When my son’s old driveway was constructed, no-one thought to lay a weed membrane beneath it. Consequently, when a nice crop of weeds grew between the blocks I, as the designated gardener, had to tackle the things. I won’t use weedkiller, so that meant pulling them up one by one…and as I don’t like killing plants just because they happen to be growing in the ‘wrong’ place, I felt I should do what I could to salvage them.
I had started learning about herbs and wildflowers in my teens, fascinated by the natural properties of plants, so I recognised them all. Luckily, they were the type of weeds that are being sold as fashionable wildflowers these days.

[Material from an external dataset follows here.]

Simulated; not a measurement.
{"material": "amorphous Y₀.₇B₀.₃O₁.₅ on GaN", "family": "amorphous insulators on GaN and silicon carbide", "design": {"channel": "GaN", "host": "Y", "guest": "B", "share": 0.3, "nitrogen": 0}, "what": "one periodic stack of amorphous Y₀.₇B₀.₃O₁.₅ and GaN(0001), with two interfaces", "formula": "Ga120Y31B13H18N120O75", "method": "Quenched from the melt with the learned potential PET-MAD, and partly relaxed in r²SCAN with the channel's inner planes held. The barriers use this stack's line-up, HSE06 edges for the channel, and dielectric-dependent PBE0 edges for the vibrating glass. The channel is two mirrored halves, whose backs are capped with hydrogen and face each other across a gap.", "check_against_measurements": {"summary": "Barriers for holes were compared with 18 photoemission values from three groups, mostly of simple oxides on GaN. A change of insulator within one group's values was 0.63 eV off, against 1.03 eV for predicting no change, but among the metal oxides alone it was hardly better than predicting no change. Barriers for electrons failed the same check (1.6 eV off, no better than no change), and oxynitrides, the interface's own dipole and the other properties are unchecked.", "properties": {"barrier for holes": {"bar": "missed, with an error in a change of 0.63 eV, where 0.5 was allowed and predicting no change gives 1.03", "least_change_taken_as_resolved": "0.65 eV"}}, "failed": {"barrier for electrons": "an error in a change of 1.63 eV, against a bar of 0.50 and 1.60 for predicting no change"}}, "known_limit": "Against 12 measured cases on GaN and SiC, ten of this method's conduction edges were within about 0.8 eV, as often high as low. MgO's was about 3 eV too low, and that of an oxide of Al and Ti 1.5 eV too high. So a change in the barrier for electrons between insulators was no better than predicting none.", "caveats": ["By our own rule, a cell is partly crystallised if its cations' strongest Bragg peak is over half a perfect crystal's. Glassy ones have 0.15 to 0.4 of it, and some lie between.", "The hybrid's gaps of these glasses can miss those of real films by about 2 eV either way. Silica's is 9.9 eV against a measured 8.9 (Afanas'ev and Stesmans, 2000), and MgO's barriers on GaN are 2.3 eV for holes and 0.1 for electrons, against a measured 1.2 and 2.8 (Supardan and colleagues, 2019)."], "quench_ps": 13.8, "partly_crystallised": false, "strongest_bragg_peak_of_the_cations": 0.197, "barriers_ev": {"electrons": 2.252, "holes": 1.085}, "r2scan_gap_at_one_k_point_ev": 2.19, "largest_force_left_ev_angstrom": 0.069, "structure_from_learned_potential": {"lattice_angstrom": [[9.567, 5.524, 0.0], [-9.567, 5.524, 0.0], [0.0, 0.0, 46.024]], "sites_fractional": [["Ga", 0.9969, 0.5007, 0.6069], ["Ga", 0.17, 0.8367, 0.6103], ["Ga", 0.0064, 0.008, 0.6095], ["Ga", 0.1798, 0.3409, 0.6107], ["Ga", 0.34, 0.672, 0.611], ["Ga", 0.337, 0.1711, 0.6095],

I don’t have a proper garden here… just a small green space that has been looking at me accusingly, waiting to be transformed. I planted the salvaged seedlings and waited to see what would happen. Not all of the plants survived the move, but by the next summer, I had majestic spires of primrose verbascum, starry white feverfew, the tiny snapdragon-like flowers of toadflax and a small clump of purple loosestrife dotted amongst my few roses. The plants grew, the flower bed was full and the tiny garden was buzzing with bees and attracting butterflies.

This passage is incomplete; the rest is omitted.